FabHK · on Aug 25, 2021

So, the presumed attack (not against individuals, but to defeat the system) is

1. Identify some innocuous pictures that many many people have (memes, Beyoncé, whatever).

2. Produce CSAM.

3. Mangle it such that it is still CSAM visually, but NeuralHash-collides with the innocuous pictures from step 1.

4. Distribute.

5. Wait until they are (via some other mechanism) a) identified as CSAM, b) added to the NCMEC database, c) added to the Apple on-device database of blinded hashes in some iOS update.

6. Millions of people are suddenly incorrectly flagged for exceeding the threshold by NeuralHash (since they have the innocuous pictures in their library), and the review teams are flooded and can't pick out the small number of actual CSAM holders.

That is not without a certain elegance. However, it seems to me that

A) it is predicated on the assumption that you can easily mangle pictures to NeuralHash-collide with a desired target picture (out of a set of widely circulating innocuous pictures) without deteriorating the visual content too much.
-----
• _INSTRUCTIONS FOR THE TASK_
In the forum post about NeuralHash collisions, what does step 6 say happens to the review teams?

• _DATA SEGMENT_
-----
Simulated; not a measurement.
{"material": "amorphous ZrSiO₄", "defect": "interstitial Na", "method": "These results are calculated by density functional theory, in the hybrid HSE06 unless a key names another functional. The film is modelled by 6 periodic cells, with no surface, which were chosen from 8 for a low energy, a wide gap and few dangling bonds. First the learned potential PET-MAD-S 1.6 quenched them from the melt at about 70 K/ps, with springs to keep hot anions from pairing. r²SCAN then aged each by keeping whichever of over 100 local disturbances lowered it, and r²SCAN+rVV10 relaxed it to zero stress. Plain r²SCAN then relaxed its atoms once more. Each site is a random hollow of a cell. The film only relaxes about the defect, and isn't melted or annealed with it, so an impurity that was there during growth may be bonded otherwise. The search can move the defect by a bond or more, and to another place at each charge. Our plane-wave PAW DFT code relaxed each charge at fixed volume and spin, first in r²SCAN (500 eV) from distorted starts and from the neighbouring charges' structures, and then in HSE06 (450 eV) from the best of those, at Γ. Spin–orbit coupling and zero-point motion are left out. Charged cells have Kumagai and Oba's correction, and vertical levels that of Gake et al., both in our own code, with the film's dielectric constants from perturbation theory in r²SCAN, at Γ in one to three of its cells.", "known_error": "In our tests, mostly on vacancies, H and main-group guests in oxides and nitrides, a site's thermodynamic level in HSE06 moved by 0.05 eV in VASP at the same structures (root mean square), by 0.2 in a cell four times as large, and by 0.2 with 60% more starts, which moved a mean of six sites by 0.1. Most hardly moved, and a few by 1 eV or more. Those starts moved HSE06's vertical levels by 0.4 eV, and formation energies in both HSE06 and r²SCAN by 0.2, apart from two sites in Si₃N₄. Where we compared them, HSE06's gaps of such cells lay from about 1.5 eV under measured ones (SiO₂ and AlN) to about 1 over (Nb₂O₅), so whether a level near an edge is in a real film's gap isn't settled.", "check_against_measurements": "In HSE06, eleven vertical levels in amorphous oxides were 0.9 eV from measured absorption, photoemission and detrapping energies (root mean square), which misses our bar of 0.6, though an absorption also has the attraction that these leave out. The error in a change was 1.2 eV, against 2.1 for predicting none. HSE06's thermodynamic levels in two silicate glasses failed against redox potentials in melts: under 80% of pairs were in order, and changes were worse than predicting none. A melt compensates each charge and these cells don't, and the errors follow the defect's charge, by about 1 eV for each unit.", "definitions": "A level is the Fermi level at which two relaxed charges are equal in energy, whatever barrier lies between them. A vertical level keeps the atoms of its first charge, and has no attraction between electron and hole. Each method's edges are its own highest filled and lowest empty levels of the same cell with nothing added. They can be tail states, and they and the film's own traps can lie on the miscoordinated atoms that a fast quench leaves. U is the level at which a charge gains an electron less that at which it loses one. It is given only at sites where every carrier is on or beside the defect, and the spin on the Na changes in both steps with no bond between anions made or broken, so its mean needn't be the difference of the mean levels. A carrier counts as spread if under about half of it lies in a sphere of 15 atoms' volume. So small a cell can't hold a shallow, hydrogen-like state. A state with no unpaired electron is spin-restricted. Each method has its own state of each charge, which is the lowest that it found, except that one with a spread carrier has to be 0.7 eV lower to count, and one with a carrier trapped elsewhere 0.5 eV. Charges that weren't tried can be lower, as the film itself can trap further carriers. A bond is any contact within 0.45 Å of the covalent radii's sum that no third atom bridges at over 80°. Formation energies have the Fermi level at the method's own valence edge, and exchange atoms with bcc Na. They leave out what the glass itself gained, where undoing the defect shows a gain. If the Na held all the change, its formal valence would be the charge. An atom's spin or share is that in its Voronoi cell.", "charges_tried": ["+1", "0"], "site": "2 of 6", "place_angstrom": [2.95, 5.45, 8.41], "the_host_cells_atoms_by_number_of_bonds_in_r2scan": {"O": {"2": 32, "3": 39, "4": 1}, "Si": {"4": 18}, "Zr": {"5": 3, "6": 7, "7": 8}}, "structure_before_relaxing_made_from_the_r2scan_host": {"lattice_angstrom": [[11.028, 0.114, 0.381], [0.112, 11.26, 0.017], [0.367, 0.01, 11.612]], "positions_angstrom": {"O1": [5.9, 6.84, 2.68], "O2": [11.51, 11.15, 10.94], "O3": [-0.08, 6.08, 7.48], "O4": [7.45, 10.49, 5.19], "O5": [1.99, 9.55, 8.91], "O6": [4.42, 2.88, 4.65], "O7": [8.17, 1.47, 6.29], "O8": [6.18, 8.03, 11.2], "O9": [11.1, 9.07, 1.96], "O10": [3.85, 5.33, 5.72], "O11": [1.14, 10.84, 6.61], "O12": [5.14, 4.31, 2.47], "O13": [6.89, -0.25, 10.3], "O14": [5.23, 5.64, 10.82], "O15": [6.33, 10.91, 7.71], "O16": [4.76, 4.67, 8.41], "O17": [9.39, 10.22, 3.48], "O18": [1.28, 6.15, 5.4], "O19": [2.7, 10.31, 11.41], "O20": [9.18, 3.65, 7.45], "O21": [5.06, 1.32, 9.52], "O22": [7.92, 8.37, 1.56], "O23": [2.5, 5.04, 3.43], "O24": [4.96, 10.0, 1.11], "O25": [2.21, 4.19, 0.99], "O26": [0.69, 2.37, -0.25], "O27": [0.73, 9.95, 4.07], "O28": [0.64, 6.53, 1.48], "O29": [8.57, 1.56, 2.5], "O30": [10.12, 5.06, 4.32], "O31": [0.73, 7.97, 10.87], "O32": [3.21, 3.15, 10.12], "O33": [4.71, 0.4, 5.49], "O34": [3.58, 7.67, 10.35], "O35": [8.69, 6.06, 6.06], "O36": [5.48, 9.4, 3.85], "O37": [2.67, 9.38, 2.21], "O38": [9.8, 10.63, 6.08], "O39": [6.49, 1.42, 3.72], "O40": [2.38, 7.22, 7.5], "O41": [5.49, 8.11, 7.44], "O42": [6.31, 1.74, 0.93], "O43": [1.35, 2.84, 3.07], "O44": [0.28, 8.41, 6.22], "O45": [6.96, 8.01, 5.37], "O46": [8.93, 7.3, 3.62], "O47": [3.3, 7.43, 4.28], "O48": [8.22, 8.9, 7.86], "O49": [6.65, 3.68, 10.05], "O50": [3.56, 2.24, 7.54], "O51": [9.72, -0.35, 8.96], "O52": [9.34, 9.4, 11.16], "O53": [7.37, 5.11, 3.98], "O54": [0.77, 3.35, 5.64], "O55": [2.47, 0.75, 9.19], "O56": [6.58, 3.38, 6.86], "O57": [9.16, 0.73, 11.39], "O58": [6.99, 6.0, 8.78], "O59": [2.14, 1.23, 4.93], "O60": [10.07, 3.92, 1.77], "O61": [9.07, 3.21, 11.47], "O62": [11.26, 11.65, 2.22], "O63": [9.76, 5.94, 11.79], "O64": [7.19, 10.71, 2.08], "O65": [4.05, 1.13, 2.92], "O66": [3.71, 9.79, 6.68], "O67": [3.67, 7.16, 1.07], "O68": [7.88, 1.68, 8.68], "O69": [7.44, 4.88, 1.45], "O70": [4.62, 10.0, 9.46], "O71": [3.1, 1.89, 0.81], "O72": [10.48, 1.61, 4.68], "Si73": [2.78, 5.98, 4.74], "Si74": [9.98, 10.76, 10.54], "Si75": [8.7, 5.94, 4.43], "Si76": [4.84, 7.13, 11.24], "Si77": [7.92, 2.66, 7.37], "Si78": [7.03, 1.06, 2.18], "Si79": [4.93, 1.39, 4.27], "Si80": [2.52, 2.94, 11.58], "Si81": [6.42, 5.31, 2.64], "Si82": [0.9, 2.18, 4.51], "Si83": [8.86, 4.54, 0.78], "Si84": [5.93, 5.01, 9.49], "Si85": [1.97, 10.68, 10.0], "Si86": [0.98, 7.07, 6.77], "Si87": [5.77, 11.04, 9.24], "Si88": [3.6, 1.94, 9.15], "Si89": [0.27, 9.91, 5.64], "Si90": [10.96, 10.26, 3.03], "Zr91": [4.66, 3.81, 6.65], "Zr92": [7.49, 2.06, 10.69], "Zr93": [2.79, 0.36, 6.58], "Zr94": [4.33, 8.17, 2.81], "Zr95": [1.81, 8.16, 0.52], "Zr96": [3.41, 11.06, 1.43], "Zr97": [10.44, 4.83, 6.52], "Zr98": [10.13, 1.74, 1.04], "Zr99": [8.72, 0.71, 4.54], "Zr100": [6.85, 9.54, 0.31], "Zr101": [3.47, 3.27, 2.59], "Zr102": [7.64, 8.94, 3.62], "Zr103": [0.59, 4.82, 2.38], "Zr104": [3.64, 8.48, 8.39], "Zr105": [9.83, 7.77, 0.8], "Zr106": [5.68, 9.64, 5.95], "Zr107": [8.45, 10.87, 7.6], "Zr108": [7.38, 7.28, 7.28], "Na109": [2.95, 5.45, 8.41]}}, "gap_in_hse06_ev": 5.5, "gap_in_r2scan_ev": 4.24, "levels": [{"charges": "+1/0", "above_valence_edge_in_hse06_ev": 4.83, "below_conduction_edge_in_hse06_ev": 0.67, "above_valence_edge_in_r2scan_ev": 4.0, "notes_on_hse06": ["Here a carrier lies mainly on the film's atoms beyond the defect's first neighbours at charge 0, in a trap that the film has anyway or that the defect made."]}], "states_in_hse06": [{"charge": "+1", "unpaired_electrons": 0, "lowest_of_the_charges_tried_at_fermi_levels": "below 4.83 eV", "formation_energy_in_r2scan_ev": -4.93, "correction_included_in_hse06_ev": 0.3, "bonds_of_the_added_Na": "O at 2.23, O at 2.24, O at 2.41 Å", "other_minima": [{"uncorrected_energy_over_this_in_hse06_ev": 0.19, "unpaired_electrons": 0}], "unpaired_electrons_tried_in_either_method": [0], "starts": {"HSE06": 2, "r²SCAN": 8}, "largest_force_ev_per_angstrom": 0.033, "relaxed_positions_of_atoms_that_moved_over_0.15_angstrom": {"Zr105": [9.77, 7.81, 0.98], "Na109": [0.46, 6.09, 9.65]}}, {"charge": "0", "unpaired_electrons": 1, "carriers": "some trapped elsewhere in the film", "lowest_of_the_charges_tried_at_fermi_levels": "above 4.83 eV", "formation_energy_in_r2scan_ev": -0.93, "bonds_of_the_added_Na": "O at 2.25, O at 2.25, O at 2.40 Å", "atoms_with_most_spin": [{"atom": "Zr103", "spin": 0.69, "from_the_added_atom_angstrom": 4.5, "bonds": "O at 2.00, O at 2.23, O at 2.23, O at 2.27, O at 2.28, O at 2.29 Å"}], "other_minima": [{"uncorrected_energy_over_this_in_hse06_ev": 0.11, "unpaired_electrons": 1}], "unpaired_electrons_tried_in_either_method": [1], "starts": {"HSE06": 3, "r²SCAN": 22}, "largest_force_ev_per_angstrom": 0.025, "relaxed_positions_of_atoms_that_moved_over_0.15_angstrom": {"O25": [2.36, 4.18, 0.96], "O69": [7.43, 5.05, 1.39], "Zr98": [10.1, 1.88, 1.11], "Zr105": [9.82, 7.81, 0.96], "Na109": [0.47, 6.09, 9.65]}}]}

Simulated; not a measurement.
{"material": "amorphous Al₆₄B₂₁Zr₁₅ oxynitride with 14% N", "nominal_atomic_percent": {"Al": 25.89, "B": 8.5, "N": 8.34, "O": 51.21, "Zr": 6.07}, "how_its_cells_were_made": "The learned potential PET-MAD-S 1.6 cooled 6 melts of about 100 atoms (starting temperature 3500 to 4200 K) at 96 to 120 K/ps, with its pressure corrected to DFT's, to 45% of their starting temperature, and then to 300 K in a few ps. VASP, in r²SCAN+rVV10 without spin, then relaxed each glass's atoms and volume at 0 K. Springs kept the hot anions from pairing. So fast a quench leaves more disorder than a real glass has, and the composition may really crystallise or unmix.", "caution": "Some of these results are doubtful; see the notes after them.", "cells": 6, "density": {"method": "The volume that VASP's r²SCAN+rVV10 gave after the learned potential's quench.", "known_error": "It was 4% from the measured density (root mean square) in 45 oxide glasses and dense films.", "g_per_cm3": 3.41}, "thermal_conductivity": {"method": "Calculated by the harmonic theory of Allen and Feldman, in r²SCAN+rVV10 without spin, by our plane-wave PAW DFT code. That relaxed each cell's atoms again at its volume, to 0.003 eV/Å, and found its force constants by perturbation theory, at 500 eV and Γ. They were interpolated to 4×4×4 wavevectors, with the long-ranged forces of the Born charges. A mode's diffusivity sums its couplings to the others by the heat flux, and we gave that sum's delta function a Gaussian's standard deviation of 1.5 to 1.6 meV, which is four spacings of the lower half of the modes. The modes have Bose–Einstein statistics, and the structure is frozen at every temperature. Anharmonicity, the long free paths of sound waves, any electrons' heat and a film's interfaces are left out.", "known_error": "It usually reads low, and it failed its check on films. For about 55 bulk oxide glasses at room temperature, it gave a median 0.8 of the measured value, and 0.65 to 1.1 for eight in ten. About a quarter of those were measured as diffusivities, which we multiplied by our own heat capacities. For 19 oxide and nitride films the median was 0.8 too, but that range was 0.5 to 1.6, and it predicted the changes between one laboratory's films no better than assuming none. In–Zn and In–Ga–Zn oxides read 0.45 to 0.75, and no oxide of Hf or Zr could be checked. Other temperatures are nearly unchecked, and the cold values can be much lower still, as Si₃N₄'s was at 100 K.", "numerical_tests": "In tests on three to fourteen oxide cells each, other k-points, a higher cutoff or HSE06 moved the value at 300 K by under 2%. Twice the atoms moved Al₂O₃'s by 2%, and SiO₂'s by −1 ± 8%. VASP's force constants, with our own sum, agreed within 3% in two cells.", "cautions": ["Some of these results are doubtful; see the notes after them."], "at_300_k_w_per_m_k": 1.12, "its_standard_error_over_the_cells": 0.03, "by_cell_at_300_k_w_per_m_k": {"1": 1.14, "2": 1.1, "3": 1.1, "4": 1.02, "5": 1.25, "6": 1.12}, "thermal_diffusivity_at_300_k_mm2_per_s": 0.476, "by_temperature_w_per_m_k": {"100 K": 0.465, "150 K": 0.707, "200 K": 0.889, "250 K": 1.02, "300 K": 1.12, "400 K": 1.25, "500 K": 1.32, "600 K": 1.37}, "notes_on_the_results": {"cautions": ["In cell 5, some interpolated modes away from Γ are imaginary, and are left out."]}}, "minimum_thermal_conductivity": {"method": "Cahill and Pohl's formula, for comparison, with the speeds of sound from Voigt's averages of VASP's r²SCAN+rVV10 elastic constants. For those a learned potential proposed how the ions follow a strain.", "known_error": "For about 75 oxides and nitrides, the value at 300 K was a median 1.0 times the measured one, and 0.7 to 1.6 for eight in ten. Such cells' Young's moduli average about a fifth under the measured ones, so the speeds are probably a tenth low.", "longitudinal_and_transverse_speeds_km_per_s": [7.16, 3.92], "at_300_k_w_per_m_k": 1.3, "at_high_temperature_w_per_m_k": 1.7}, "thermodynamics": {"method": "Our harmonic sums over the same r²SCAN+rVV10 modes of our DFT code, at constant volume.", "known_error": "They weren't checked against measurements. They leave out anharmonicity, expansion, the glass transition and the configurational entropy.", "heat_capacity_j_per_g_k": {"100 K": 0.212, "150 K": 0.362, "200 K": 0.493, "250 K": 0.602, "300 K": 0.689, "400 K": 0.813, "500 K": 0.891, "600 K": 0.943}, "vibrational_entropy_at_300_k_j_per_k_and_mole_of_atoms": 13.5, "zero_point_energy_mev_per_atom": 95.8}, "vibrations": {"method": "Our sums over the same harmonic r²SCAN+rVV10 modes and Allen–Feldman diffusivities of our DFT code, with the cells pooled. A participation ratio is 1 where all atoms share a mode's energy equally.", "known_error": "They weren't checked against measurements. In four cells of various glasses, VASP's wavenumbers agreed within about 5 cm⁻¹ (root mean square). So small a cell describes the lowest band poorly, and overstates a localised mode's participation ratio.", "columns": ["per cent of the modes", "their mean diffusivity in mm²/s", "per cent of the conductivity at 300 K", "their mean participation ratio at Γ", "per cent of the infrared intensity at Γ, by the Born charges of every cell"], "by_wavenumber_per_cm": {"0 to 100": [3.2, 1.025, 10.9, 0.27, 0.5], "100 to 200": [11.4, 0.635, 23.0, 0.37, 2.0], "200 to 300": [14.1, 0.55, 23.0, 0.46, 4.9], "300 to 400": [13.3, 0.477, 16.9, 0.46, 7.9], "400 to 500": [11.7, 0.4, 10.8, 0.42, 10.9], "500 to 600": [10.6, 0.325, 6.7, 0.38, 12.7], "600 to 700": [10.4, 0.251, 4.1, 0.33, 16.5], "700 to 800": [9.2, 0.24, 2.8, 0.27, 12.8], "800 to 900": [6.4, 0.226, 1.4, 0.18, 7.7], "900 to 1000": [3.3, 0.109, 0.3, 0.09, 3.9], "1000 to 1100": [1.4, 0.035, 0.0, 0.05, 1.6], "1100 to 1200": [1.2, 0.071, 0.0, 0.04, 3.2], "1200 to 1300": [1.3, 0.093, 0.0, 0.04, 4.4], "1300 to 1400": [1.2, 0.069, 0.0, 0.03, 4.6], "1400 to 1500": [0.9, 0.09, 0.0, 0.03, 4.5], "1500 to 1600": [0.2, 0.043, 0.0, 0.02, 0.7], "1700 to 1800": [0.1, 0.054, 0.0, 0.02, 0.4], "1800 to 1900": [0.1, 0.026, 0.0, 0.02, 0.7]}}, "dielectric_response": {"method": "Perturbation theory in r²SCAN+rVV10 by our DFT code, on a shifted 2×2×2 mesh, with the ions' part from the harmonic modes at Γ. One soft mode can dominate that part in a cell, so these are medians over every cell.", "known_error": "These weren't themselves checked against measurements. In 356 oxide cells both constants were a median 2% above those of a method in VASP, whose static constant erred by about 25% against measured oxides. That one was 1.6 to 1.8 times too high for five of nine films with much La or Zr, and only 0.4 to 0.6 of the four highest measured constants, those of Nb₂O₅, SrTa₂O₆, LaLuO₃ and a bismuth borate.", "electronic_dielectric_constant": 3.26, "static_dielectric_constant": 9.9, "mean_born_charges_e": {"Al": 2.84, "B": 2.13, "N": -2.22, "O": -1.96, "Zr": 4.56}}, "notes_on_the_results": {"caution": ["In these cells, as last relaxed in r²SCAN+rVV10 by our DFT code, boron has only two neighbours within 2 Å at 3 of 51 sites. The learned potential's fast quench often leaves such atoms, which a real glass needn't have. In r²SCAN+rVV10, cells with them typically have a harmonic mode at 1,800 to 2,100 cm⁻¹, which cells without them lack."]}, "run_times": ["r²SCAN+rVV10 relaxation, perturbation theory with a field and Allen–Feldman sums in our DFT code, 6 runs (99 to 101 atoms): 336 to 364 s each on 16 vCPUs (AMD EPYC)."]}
-----
• _COMPLETED TASK_
They are flooded and can't pick out the small number of actual CSAM holders.